* _Document excerpt_

MExpr tutorial

One design objective of MExpr is to make the concrete syntax very close to the abstract syntax of the language. That is, no syntactic sugar is introduced to the concrete MCore syntax. The MExpr language is not intended to be a general-purpose programming language. Instead, the aim of MCore is to be a core language that other languages can be translated into.

Nevertheless, to understand the Miking system, it is a good idea to learn to write basic programs directly as MCore expressions.

In the end, an MCore file .mc is always translated into an MCore expression. If an MCore file contains mexpr 5, it means that the final expression of the program is value 5. That is, mexpr states the start of the program and is followed by the actual MExpr of the program. If the keyword mexpr is left out of the file, a default mexpr unit value () is the resulting value.

Unit Test Expressions

When writing MCore programs, it is typically done by writing explicit unit tests as part of the code. For instance

mexpr
utest addi 1 2 with 3 in
()

* _Task brief_
According to the MExpr tutorial, what is the resulting value if the keyword mexpr is left out of the file?

* _Data for analysis_
Simulation summary

| Formula | Space group | System | Functional | Volume per atom [Å³/atom] | experiment |
|---|---|---|---|---|---|
| Au2S | Pn-3m | - | rMS-RPBEl | 25 | volume = 21.09 Å³/atom (diffraction) |
| CoPt₈ | I4/mmm | +0.75% (001) biaxial strain | r²SCAN+rVV10 | 15 | - |
| Cd₃Zn₂S₄Se | R3m | uniaxial strain ∥ [112̄0]: -1% | Stillinger-Weber (force field) | 23 | - |
| KTlCl₄ | I4₁/a | - | r²SCAN+rVV10 | 29 | volume = 30.33 Å³/atom (diffraction) |
| Ca₂AuGa | Fm3̄m | - | WC | 23 | - |
| B₄NP₂As | Cm | - | MACE-MPA-0 (machine-learned potential) | 11 | - |
| antiperovskite Sc₃CSn | - | - | DFT-PBEsol | 18 | - |
| LaNiGe | P4/nmm | - | PET-OMat-S (machine-learned potential) | 21 | - |
| MgCdZnSe2S | P1 | - | DFT-PBEsol | 24 | - |
| Sr2AuP | R-3m | - | DFT-PBEsol | 30 | - |
| Cd₃Hg₂Te₅ | R3m | - | DFT (r2SCAN) | 35 | - |
| CdZn₃S₂Se₂ | P3m1 | - | DFT-PBEsol | 22 | - |
| TaNi2 | Immm | - | DFT (LDA) | 12 | TaNi2 (I4/mmm): volume = 13.11 Å³/atom (diffraction) |
| Zn₃In₂O₆ | R3m | -1.5% (0001) biaxial strain | r²SCAN0 | 12 | - |
| BaRhGe3 | Fmm2 | - | DFT-PBEsol | 21 | - |
| WTa₂Mo₃ | Cmm2 | - | hybrid DFT (HSE06) | 16 | - |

First-principles data

## Sr2PbO4 [Pbam, orthorhombic], calculated at 300 K
r²SCAN results
median free path (heat carriers): 59 nm
median speed (heat carriers): 2.5 km/s
median lifetime (heat carriers): 21 ps

## Ba2ZnS2F2 [P-4m2, tetragonal]
r²SCAN results
isochoric specific heat at 298 K: 0.368 J/(g K)

## Si(SO4)2 [C2/m, monoclinic], calculated at 300 K
r2SCAN+rVV10 results
cubic forces at classical thermal displacements percent of harmonic: 12
four phonon percent of heat carrying phonons scattering: 27
tunnelling percent of conductivity: 4

## PbUO4 [Pbcm, orthorhombic]
r²SCAN results
vibrational free energy (50 K): 49 meV/atom
vibrational free energy (100 K): 45 meV/atom
vibrational free energy (200 K): 28 meV/atom
vibrational free energy (298 K): 3 meV/atom
vibrational free energy (600 K): -114 meV/atom
vibrational free energy (1000 K): -326 meV/atom

## CdC5ONH5Cl2 [C2/c]
HSE06 results
electronic permittivity: 2.91
refractive index: 1.71
birefringence: 0.221
reflectance below the gap: 0.068
electronic polarisability: 17.4 Å³ per formula unit

## rutile NbO2 [P42/mnm], O 1s core level, reference: IrO2, in space group 136
r²SCAN results
binding energy from the Fermi level: 530.44 eV
binding energy shift: 0.44 eV
initial state part of the shift: -0.09 eV
screening part of the shift: 0.53 eV

## BaGeB2Se6 [P1, triclinic]
r²SCAN results
mean longitudinal polar phonon: 17 meV

## Ca2GaRhO5 [Cmc21, orthorhombic]
r²SCAN results
remark: signs depend on the cell's orientation
piezoelectric strain coefficient (d15): 15.0 pC/N
piezoelectric strain coefficient (d24): 2.6 pC/N
piezoelectric strain coefficient (d31): -0.3 pC/N
piezoelectric strain coefficient (d32): -5.8 pC/N
piezoelectric strain coefficient (d33): 20.0 pC/N

## PdBi [P63/mmc, hexagonal]
r²SCAN results
root mean square Fermi speed: 1.04 ×10⁶ m/s
coupling weighted logarithmic mean phonon energy: 7.8 meV
coupling weighted root mean square phonon energy: 9.6 meV
lambda times mean square phonon energy: 42 meV²
phonon energy below which half of lambda lies: 7.6 meV
highest phonon energy: 22 meV

## As2Se3 [P-1, triclinic], calculated at 300 K
r2SCAN+rVV10 results
frequency below which heat is carried (50%): 25 cm-1
frequency below which heat is carried (90%): 94 cm-1

## Cr3(PO4)2 [P21/c, monoclinic], calculated at 300 K
r2SCAN+U results
lattice thermal conductivity (a): 5.7 W/(m K)
lattice thermal conductivity (b): 5.6 W/(m K)
lattice thermal conductivity (c): 6.8 W/(m K)

## HgCd3S4 [Pmn21, orthorhombic]
r2SCAN+rVV10 and r2SCAN results
elastic constant (C44): 13.0 GPa
elastic constant (C55): 13.0 GPa
elastic constant (C66): 14.2 GPa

* _Solved problem_
A default mexpr unit value ().